The longer that I sat there, the less I felt like me + the more disconnected I felt with my life. I was ALWAYS dreaming of the day when everything would fall into place, as I struggled to find my purpose + feel confident in knowing who I was. Because the truth was that I had NO idea who that was.
Until one day when driving home from work having a conversation with my mom when I said: "if this is all that is meant for my life, I feel like I am wasting mine." 16 of the most profound words that I had ever said in my life. It was from that moment that EVERYTHING changed. I knew that I could no longer live a life where I struggled to find happiness while never feeling fully fulfilled. Because that's not living, that's just existing....And so I took the plunge and started my online business.
When I first started my business, I was so focused on getting out of my 9-5 that I worried about needing to get “everything right.” I ended up copying ALL the top coaches and even used strategies + methods that I hated just because I was told that it “worked for them, it should work for me.” (aka: the WORST advice I have ever received from a coach) Yet I couldn’t understand why regardless of showing up consistently + doing everything I was told to, I struggledddd for years to make enough income to move into my business full time...until I showed my true self.
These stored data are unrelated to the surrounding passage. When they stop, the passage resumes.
Relaxed structures: Pm-3m LaAlO3(100) on P4/nmm SnO(001)

4 cells of LaAlO3(100) on 4 of SnO(001), with [001] along [100]; the film is strained by +0.6% and +0.6% in the plane and −0.2% along its normal. The learned potential PET-MAD placed the film on the substrate, for up to three pairs of terminations. DFT then relaxed up to 6 Å on each side of the interface, with the rest of the substrate held and the rest of the film rigid, and the same atoms of each slab alone.

The strained slab of Pm-3m LaAlO3(100) alone (20 Al, 20 La and 60 O atoms), relaxed in r2SCAN+rVV10:
100
Lattice="7.5945 0 0 0 7.5945 0 0 0 32" pbc="T T F"
O 3.672 5.767 6.816
La 3.672 4.024 8.044
O 1.736 1.582 8.159
O 5.608 1.583 8.16
La 3.671 7.501 8.163
O 1.402 5.369 8.291
O 5.941 5.369 8.291
La 7.468 7.287 8.421
La 7.468 3.533 8.453
O 3.672 5.58 9.916
Al 1.812 1.653 10.097
Al 5.531 1.652 10.097
O 7.469 1.735 10.145
O 1.862 3.538 10.13
O 5.481 3.537 10.131
O 1.649 7.334 10.141
O 5.694 7.334 10.14
O 3.671 1.515 10.211
Al 1.748 5.438 10.155
Al 5.596 5.437 10.155
O 7.469 5.349 10.413
O 1.746 1.638 12.027
O 5.596 1.637 12.027
La 3.672 3.514 12.016
O 1.901 5.435 12.024
O 5.441 5.436 12.024
La 3.671 7.328 12.034
La 7.469 3.501 12.073
La 7.469 7.356 12.056
Al 1.773 1.631 13.918
O 3.671 1.631 13.918
Al 5.571 1.631 13.918
O 7.469 1.631 13.918
O 1.776 3.53 13.918
O 5.573 3.53 13.918
Al 1.773 5.429 13.918
O 3.671 5.428 13.918
Al 5.571 5.429 13.918
O 7.469 5.428 13.918
O 1.776 7.327 13.918
O 5.573 7.327 13.918
O 1.772 1.632 15.801
O 5.57 1.632 15.801
La 3.672 3.53 15.801
La 7.47 3.53 15.801
O 1.772 5.429 15.801
O 5.57 5.429 15.801
La 3.672 7.327 15.801
La 7.47 7.327 15.801
Al 1.773 1.631 17.684
O 3.671 1.631 17.684
Al 5.571 1.631 17.684
O 7.469 1.631 17.684
O 1.776 3.53 17.684
O 5.573 3.53 17.684
Al 1.773 5.429 17.684
O 3.671 5.428 17.684
Al 5.571 5.429 17.684
O 7.469 5.428 17.684
O 1.776 7.327 17.684
O 5.573 7.327 17.684
O 1.772 1.632 19.567
O 5.57 1.632 19.567
La 3.672 3.53 19.567
La 7.47 3.53 19.567
O 1.772 5.429 19.567
O 5.57 5.429 19.567
La 3.672 7.327 19.567
La 7.47 7.327 19.567
O 3.672 5.429 21.299
Al 1.767 1.63 21.422
Al 5.577 1.63 21.422
O 7.469 1.632 21.414
O 1.762 3.522 21.444
O 5.585 3.521 21.443
Al 1.803 5.428 21.44
Al 5.541 5.427 21.439
O 1.757 7.334 21.443
O 5.59 7.333 21.443
O 3.672 1.628 21.474
O 7.469 5.424 21.562
O 1.718 1.629 23.323
O 5.624 1.629 23.323
La 7.469 3.45 23.339
La 3.672 3.465 23.346
O 2.038 5.426 23.314
O 5.303 5.426 23.314
La 3.673 7.393 23.348
La 7.469 7.41 23.34
O 7.469 5.431 24.912
Al 1.59 5.429 25.045
Al 5.754 5.428 25.045
O 3.671 1.633 25.118
Al 1.802 1.631 25.156
Al 5.54 1.631 25.157
O 7.468 1.63 25.199
O 1.895 3.643 25.204
O 5.449 3.643 25.207
O 1.897 7.213 25.207
O 5.445 7.211 25.207

The interface (20 Al, 20 La, 100 O and 40 Sn atoms), relaxed in r2SCAN+rVV10:
180
Lattice="7.5945 0 0 0 7.5945 0 0 0 56" pbc="T T F"
Sn 3.792 1.901 6.569
Sn 7.59 1.901 6.569
Sn 3.792 5.698 6.569
Sn 7.59 5.698 6.569
O 3.792 0.004 7.731
O 7.589 0.004 7.731
O 1.893 1.902 7.731
O 5.69 1.902 7.731
O 3.792 3.801 7.731
O 7.589 3.801 7.731
O 1.893 5.699 7.731
O 5.69 5.699 7.731
Sn 1.894 0.003 8.884
Sn 5.692 0.003 8.884
Sn 1.894 3.801 8.884
Sn 5.692 3.801 8.884
Sn 0 1.899 11.475
Sn 3.797 1.899 11.475
Sn 0 5.696 11.475
Sn 3.797 5.696 11.475
O 0 0 12.627
O 3.797 0 12.627
O 1.899 1.899 12.627
O 5.696 1.899 12.627
O 0 3.797 12.627
O 3.797 3.797 12.627
O 1.899 5.696 12.627
O 5.696 5.696 12.627
Sn 1.899 0 13.778
Sn 5.696 0 13.778
Sn 1.899 3.797 13.778
Sn 5.696 3.797 13.778
Sn 0 1.899 16.246
Sn 3.797 1.899 16.246
Sn 0 5.696 16.246
Sn 3.797 5.696 16.246
O 0 0 17.397
O 3.797 0 17.397
O 1.899 1.899 17.397
O 5.696 1.899 17.397
O 0 3.797 17.397
O 3.797 3.797 17.397
O 1.899 5.696 17.397
O 5.696 5.696 17.397
Sn 1.899 0 18.549
Sn 5.696 0 18.549
Sn 1.899 3.797 18.549
Sn 5.696 3.797 18.549
Sn 0 1.899 21.016
Sn 3.797 1.899 21.016
Sn 0 5.696 21.016
Sn 3.797 5.696 21.016
O 0 0 22.168
O 3.797 0 22.168
O 1.899 1.899 22.168
O 5.696 1.899 22.168
O 0 3.797 22.168
O 3.797 3.797 22.168
O 1.899 5.696 22.168
O 5.696 5.696 22.168
Sn 1.899 0 23.32
Sn 5.696 0 23.32
Sn 1.899 3.797 23.32
Sn 5.696 3.797 23.32
Sn 0.003 1.896 25.838
Sn 3.8 1.896 25.831
Sn 0.002 5.698 25.835
Sn 3.799 5.699 25.827
O 1.902 1.905 26.98
O 5.698 1.905 26.98
O 0.004 3.798 26.988
O 3.801 3.799 26.974
O 1.901 5.689 26.979
O 5.697 5.69 26.979
O 0.003 7.593 26.987
O 3.801 7.593 26.965
Sn 1.906 0 28.122
Sn 5.694 0.001 28.122
Sn 1.912 3.797 28.122
Sn 5.689 3.797 28.122
O 0.01 0.002 31.031
Al 1.94 0.002 31.046
Al 5.674 0.001 31.046
O 2.037 2.007 31.014
O 5.578 2.005 31.014
O 2.036 5.591 31.014
O 5.579 5.589 31.015
O 3.807 0.001 31.137
Al 1.729 3.799 31.131
Al 5.885 3.797 31.131
O 0.01 3.798 31.29
O 1.848 0.001 32.891
O 5.767 0.001 32.891
La 0.01 1.824 32.872
La 3.807 1.841 32.871
O 2.171 3.798 32.876
O 5.443 3.799 32.877
La 0.01 5.773 32.871
La 3.807 5.757 32.87
O 0.011 3.801 34.642
O 3.808 0.004 34.743
Al 1.901 0.001 34.793
Al 5.715 0.001 34.793
O 1.889 1.896 34.77
O 5.726 1.896 34.771
Al 1.94 3.799 34.771
Al 5.677 3.799 34.771
O 1.896 5.701 34.771
O 5.719 5.701 34.771
O 0.011 7.593 34.808
O 3.809 3.795 34.908
O 1.908 0.001 36.659
O 5.706 0.001 36.659
La 0.011 1.9 36.659
La 3.808 1.9 36.659
O 1.908 3.798 36.659
O 5.706 3.798 36.659
La 0.011 5.697 36.659
La 3.808 5.697 36.659
O 0.01 0.001 38.542
Al 1.909 0.001 38.542
O 3.807 0.001 38.542
Al 5.707 0.001 38.542
O 1.912 1.9 38.542
O 5.709 1.9 38.542
O 0.01 3.798 38.542
Al 1.909 3.798 38.542
O 3.807 3.798 38.542
Al 5.707 3.798 38.542
O 1.912 5.697 38.542
O 5.709 5.697 38.542
O 1.908 0.001 40.425
O 5.706 0.001 40.425
La 0.011 1.9 40.425
La 3.808 1.9 40.425
O 1.908 3.798 40.425
O 5.706 3.798 40.425
La 0.011 5.697 40.425
La 3.808 5.697 40.425
O 0.01 0.001 42.308
Al 1.909 0.001 42.309
O 3.807 0.001 42.308
Al 5.707 0.001 42.309
O 1.912 1.9 42.309
O 5.709 1.9 42.309
O 0.01 3.798 42.308
Al 1.909 3.798 42.309
O 3.807 3.798 42.308
Al 5.707 3.798 42.309
O 1.912 5.697 42.309
O 5.709 5.697 42.309
O 5.739 0.002 44.191
La 0.008 1.863 44.164
La 3.806 1.889 44.198
O 2.041 3.799 44.189
O 5.574 3.796 44.188
La 0.009 5.739 44.165
La 3.806 5.714 44.198
O 1.875 7.594 44.19
O 0.01 3.792 45.781
O 3.805 7.59 45.994
O 0.008 0.003 46.093
Al 1.95 0.001 46.13
Al 5.662 0.001 46.131
O 1.9 1.901 46.075
O 5.716 1.901 46.083
Al 1.882 3.798 46.05
Al 5.733 3.798 46.05
O 1.892 5.695 46.08
O 5.724 5.696 46.077
O 3.808 3.801 46.284
La 0.013 1.938 47.784
La 0.014 5.666 47.784
O 1.522 3.796 47.905
O 6.087 3.804 47.906
O 1.895 0.009 48.05
La 3.807 2.055 48.06
La 3.818 5.536 48.061
O 5.706 7.591 48.053
O 3.808 3.796 49.341

The strained slab of Pm-3m LaAlO3(100) alone (20 Al, 20 La and 60 O atoms), relaxed in r2SCAN+rVV10:
100
Lattice="7.5945 0 0 0 7.5945 0 0 0 32" pbc="T T F"
O 0.017 0.005 6.846
O 2.042 2.021 6.828
O 5.585 2.021 6.828
O 2.042 5.58 6.829
O 5.586 5.581 6.829
Al 1.945 0.007 6.877
O 3.814 0.004 6.929
Al 5.683 0.006 6.877
Al 1.731 3.801 6.987
Al 5.897 3.801 6.986
O 0.017 3.8 7.13
O 1.861 0.004 8.711
O 5.767 0.004 8.711
La 0.017 1.826 8.695
La 3.814 1.844 8.686
O 2.184 3.8 8.718
O 5.444 3.8 8.718
La 0.017 5.779 8.691
La 3.814 5.76 8.683
O 0.017 3.804 10.469
O 0.016 0 10.622
Al 1.909 0.003 10.616
O 3.814 0.007 10.562
Al 5.719 0.003 10.616
O 1.895 1.897 10.592
O 5.733 1.897 10.592
Al 1.946 3.801 10.598
Al 5.682 3.801 10.598
O 1.903 5.705 10.592
O 5.726 5.705 10.592
O 3.814 3.797 10.738
O 1.915 0.004 12.479
O 5.712 0.004 12.479
La 0.017 1.902 12.479
La 3.814 1.902 12.479
O 1.915 3.801 12.479
O 5.712 3.801 12.479
La 0.017 5.7 12.479
La 3.814 5.7 12.479
O 0.016 0.003 14.362
Al 1.916 0.004 14.362
O 3.814 0.003 14.362
Al 5.713 0.004 14.362
O 1.918 1.903 14.363
O 5.715 1.903 14.363
O 0.016 3.801 14.362
Al 1.916 3.801 14.362
O 3.814 3.801 14.362
Al 5.713 3.801 14.362
O 1.918 5.7 14.363
O 5.715 5.7 14.363
O 1.915 0.004 16.246
O 5.712 0.004 16.246
La 0.017 1.902 16.246
La 3.814 1.902 16.246
O 1.915 3.801 16.246
O 5.712 3.801 16.246
La 0.017 5.7 16.246
La 3.814 5.7 16.246
O 0.016 0.003 18.129
Al 1.916 0.004 18.129
O 3.814 0.003 18.129
Al 5.713 0.004 18.129
O 1.918 1.903 18.129
O 5.715 1.903 18.129
O 0.016 3.801 18.129
Al 1.916 3.801 18.129
O 3.814 3.801 18.129
Al 5.713 3.801 18.129
O 1.918 5.7 18.129
O 5.715 5.7 18.129
O 1.881 0.002 20.01
O 5.745 0.004 20.011
La 0.014 1.866 19.985
La 3.812 1.891 20.018
O 2.047 3.802 20.009
O 5.581 3.799 20.008
La 0.015 5.741 19.985
La 3.813 5.716 20.018
O 0.017 3.795 21.601
O 3.812 7.593 21.814
O 0.014 0.005 21.914
O 1.907 1.903 21.895
O 5.722 1.904 21.903
Al 1.889 3.801 21.87
Al 5.74 3.801 21.87
O 1.898 5.698 21.9
O 5.731 5.699 21.897
Al 1.956 0.004 21.95
Al 5.668 0.004 21.951
O 3.814 3.804 22.104
La 0.019 1.941 23.604
La 0.021 5.669 23.605
O 1.528 3.799 23.725
O 6.093 3.807 23.727
O 1.901 0.012 23.871
O 5.712 -0.001 23.873
La 3.813 2.058 23.881
La 3.824 5.539 23.881
O 3.814 3.799 25.161

The interface (20 Al, 20 La, 100 O and 40 Sn atoms), relaxed in r2SCAN+rVV10:
180
Lattice="7.5945 0 0 0 7.5945 0 0 0 57.6" pbc="T T F"
Sn 3.792 1.901 7.084
Sn 7.59 1.901 7.084
Sn 3.792 5.698 7.084
Sn 7.59 5.698 7.084
O 3.792 0.004 8.246
O 7.589 0.004 8.246
O 1.893 1.902 8.246
O 5.69 1.902 8.246
O 3.792 3.801 8.246
O 7.589 3.801 8.246
O 1.893 5.699 8.246
O 5.69 5.699 8.246
Sn 1.894 0.003 9.398
Sn 5.692 0.003 9.398
Sn 1.894 3.801 9.398
Sn 5.692 3.801 9.398
Sn 0 1.899 11.99
Sn 3.797 1.899 11.99
Sn 0 5.696 11.99
Sn 3.797 5.696 11.99
O 0 0 13.141
O 3.797 0 13.141
O 1.899 1.899 13.141
O 5.696 1.899 13.141
O 0 3.797 13.141
O 3.797 3.797 13.141
O 1.899 5.696 13.141
O 5.696 5.696 13.141
Sn 1.899 0 14.293
Sn 5.696 0 14.293
Sn 1.899 3.797 14.293
Sn 5.696 3.797 14.293
Sn 0 1.899 16.76
Sn 3.797 1.899 16.76
Sn 0 5.696 16.76
Sn 3.797 5.696 16.76
O 0 0 17.912
O 3.797 0 17.912
O 1.899 1.899 17.912
O 5.696 1.899 17.912
O 0 3.797 17.912
O 3.797 3.797 17.912
O 1.899 5.696 17.912
O 5.696 5.696 17.912
Sn 1.899 0 19.064
Sn 5.696 0 19.064
Sn 1.899 3.797 19.064
Sn 5.696 3.797 19.064
Sn 0 1.899 21.531
Sn 3.797 1.899 21.531
Sn 0 5.696 21.531
Sn 3.797 5.696 21.531
O 0 0 22.683
O 3.797 0 22.683
O 1.899 1.899 22.683
O 5.696 1.899 22.683
O 0 3.797 22.683
O 3.797 3.797 22.683
O 1.899 5.696 22.683
O 5.696 5.696 22.683
Sn 1.899 0 23.834
Sn 5.696 0 23.834
Sn 1.899 3.797 23.834
Sn 5.696 3.797 23.834
Sn 0.004 1.939 26.357
Sn 3.801 1.94 26.358
Sn 0.004 5.686 26.374
Sn 3.801 5.688 26.374
O 0.002 0.012 27.509
O 3.8 0.014 27.509
O 1.902 1.896 27.491
O 5.699 1.893 27.491
O 0.005 3.814 27.52
O 3.801 3.815 27.52
O 1.902 5.734 27.533
O 5.7 5.733 27.533
Sn 1.901 0.019 28.614
Sn 5.698 0.017 28.615
Sn 1.901 3.811 28.733
Sn 5.699 3.809 28.731
O 0.042 3.001 31.617
O 3.838 3.001 31.617
La 1.941 1.681 31.898
La 5.739 1.682 31.898
O 1.942 7.203 33.394
O 5.739 7.198 33.395
O 0.041 1.309 33.494
O 3.843 1.309 33.494
Al 0.043 3.478 33.465
Al 3.84 3.478 33.465
O 1.941 3.265 33.617
O 5.738 3.27 33.615
O 0.046 5.264 33.688
O 3.837 5.264 33.688
Al 0.043 7.059 33.693
Al 3.84 7.059 33.693
O 0.042 3.272 35.416
O 3.841 3.272 35.416
La 1.942 5.179 35.404
La 5.739 5.178 35.403
La 1.942 1.452 35.472
La 5.739 1.451 35.471
O 0.044 7.151 35.483
O 3.84 7.15 35.483
O 0.058 1.426 37.349
O 3.827 1.426 37.348
Al 0.043 3.321 37.326
O 1.942 3.332 37.312
Al 3.841 3.321 37.326
O 5.739 3.304 37.314
O 0.029 5.208 37.322
O 3.855 5.208 37.323
Al 0.043 7.109 37.345
O 1.942 7.1 37.343
Al 3.841 7.109 37.345
O 5.739 7.129 37.343
La 1.942 1.418 39.214
La 5.74 1.418 39.214
O 0.043 3.317 39.214
O 3.84 3.317 39.214
La 1.942 5.216 39.214
La 5.74 5.216 39.214
O 0.043 7.114 39.214
O 3.84 7.114 39.214
O 0.046 1.419 41.097
O 3.844 1.419 41.097
Al 0.044 3.317 41.097
O 1.942 3.317 41.097
Al 3.841 3.317 41.097
O 5.739 3.317 41.097
O 0.046 5.216 41.097
O 3.844 5.216 41.097
Al 0.044 7.114 41.097
O 1.942 7.114 41.097
Al 3.841 7.114 41.097
O 5.739 7.114 41.097
La 1.942 1.418 42.98
La 5.74 1.418 42.98
O 0.043 3.317 42.98
O 3.84 3.317 42.98
La 1.942 5.216 42.98
La 5.74 5.216 42.98
O 0.043 7.114 42.98
O 3.84 7.114 42.98
O 0.046 1.419 44.864
O 3.844 1.419 44.864
Al 0.044 3.317 44.864
O 1.942 3.317 44.863
Al 3.841 3.317 44.864
O 5.739 3.317 44.863
O 0.046 5.216 44.864
O 3.844 5.216 44.864
Al 0.044 7.114 44.864
O 1.942 7.114 44.863
Al 3.841 7.114 44.864
O 5.739 7.114 44.863
O 0.043 3.36 46.718
O 3.838 3.361 46.718
La 1.943 5.252 46.74
La 5.739 5.252 46.742
La 1.941 1.387 46.776
La 5.739 1.389 46.778
O 0.042 7.067 46.759
O 3.839 7.066 46.759
O 0.044 1.464 48.461
O 3.839 1.463 48.46
Al 0.044 3.261 48.513
Al 3.84 3.26 48.513
O 1.941 7.059 48.557
O 5.738 7.061 48.557
O 0.044 5.103 48.708
O 3.843 5.103 48.706
Al 0.042 7.283 48.699
Al 3.839 7.283 48.698
O 1.942 3.392 48.838
O 5.738 3.389 48.834
La 1.941 5.56 50.318
La 5.738 5.561 50.318
O 0.04 6.836 50.528
O 3.838 6.836 50.528

The strained slab of Pm-3m LaAlO3(100) alone (20 Al, 20 La and 60 O atoms), relaxed in r2SCAN+rVV10:
100
Lattice="7.5945 0 0 0 7.5945 0 0 0 32" pbc="T T F"
O 0.046 3.023 6.544
O 3.843 3.023 6.544
La 1.944 1.738 6.788
La 5.741 1.738 6.789
O 1.944 7.22 8.269
O 5.741 7.22 8.267
O 0.045 1.325 8.396
O 3.843 1.325 8.396
Al 0.045 3.492 8.376
Al 3.843 3.492 8.376
O 1.944 3.276 8.518
O 5.742 3.276 8.518
O 0.046 5.278 8.602
O 3.843 5.277 8.602
Al 0.045 7.076 8.583
Al 3.843 7.076 8.583
O 0.046 3.283 10.316
O 3.843 3.283 10.316
La 1.944 5.196 10.308
La 5.741 5.196 10.308
La 1.944 1.463 10.365
La 5.741 1.462 10.366
O 0.045 7.167 10.377
O 3.844 7.167 10.377
O 0.049 1.437 12.248
O 3.84 1.437 12.248
Al 0.046 3.332 12.223
O 1.944 3.334 12.21
Al 3.843 3.332 12.223
O 5.741 3.328 12.21
O 0.043 5.221 12.219
O 3.846 5.221 12.219
Al 0.046 7.122 12.241
O 1.944 7.122 12.236
Al 3.843 7.122 12.241
O 5.742 7.128 12.237
La 1.945 1.43 14.11
La 5.742 1.43 14.11
O 0.045 3.329 14.11
O 3.842 3.329 14.11
La 1.945 5.227 14.11
La 5.742 5.227 14.11
O 0.045 7.126 14.11
O 3.842 7.126 14.11
O 0.049 1.43 15.993
O 3.846 1.43 15.993
Al 0.046 3.328 15.993
O 1.944 3.328 15.993
Al 3.843 3.328 15.993
O 5.741 3.328 15.993
O 0.049 5.227 15.993
O 3.846 5.227 15.993
Al 0.046 7.126 15.993
O 1.944 7.125 15.993
Al 3.843 7.126 15.993
O 5.741 7.125 15.993
La 1.945 1.43 17.876
La 5.742 1.43 17.876
O 0.045 3.329 17.876
O 3.842 3.329 17.876
La 1.945 5.227 17.876
La 5.742 5.227 17.876
O 0.045 7.126 17.876
O 3.842 7.126 17.876
O 0.049 1.43 19.76
O 3.846 1.43 19.76
Al 0.046 3.328 19.759
O 1.944 3.328 19.759
Al 3.843 3.328 19.759
O 5.741 3.328 19.759
O 0.049 5.227 19.76
O 3.846 5.227 19.76
Al 0.046 7.126 19.759
O 1.944 7.125 19.759
Al 3.843 7.126 19.759
O 5.741 7.125 19.759
O 0.045 3.371 21.614
O 3.841 3.372 21.613
La 1.945 5.264 21.636
La 5.741 5.264 21.637
La 1.944 1.399 21.672
La 5.741 1.401 21.674
O 0.045 7.078 21.654
O 3.841 7.077 21.654
O 0.047 1.475 23.357
O 3.841 1.474 23.356
Al 0.046 3.272 23.409
Al 3.843 3.272 23.408
O 1.943 7.071 23.453
O 5.741 7.072 23.453
O 0.046 5.114 23.603
O 3.846 5.115 23.602
Al 0.044 7.295 23.595
Al 3.841 7.294 23.594
O 1.944 3.404 23.734
O 5.741 3.4 23.73
La 1.944 5.572 25.214
La 5.741 5.573 25.214
O 0.043 6.847 25.424
O 3.84 6.847 25.424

But being someone who was too scared to stand out in a crowd + allowed the opinions/judgement of others to hold me back, showing my true self wasn't as easy as I thought it would be. This is where the real work began + where I started to heal the fears, doubts + insecurities that held me back. I wasn't SETTLING anymore, and you don't need to either!
Once I was able to break through those beliefs I went ALL IN on myself + my business. It’s this same attitude that has allowed me to showcase my personality online, say fuck it to the cooke cutter ways I was taught to do things + instead leaned into being the spiritual badass I was + doing things my way.
It's this same journey that has lead me to my core mission: to empower+ support women to build their legacy! By utilizing the trifecta of mindset, spirituality + biz strategy = a booming business!!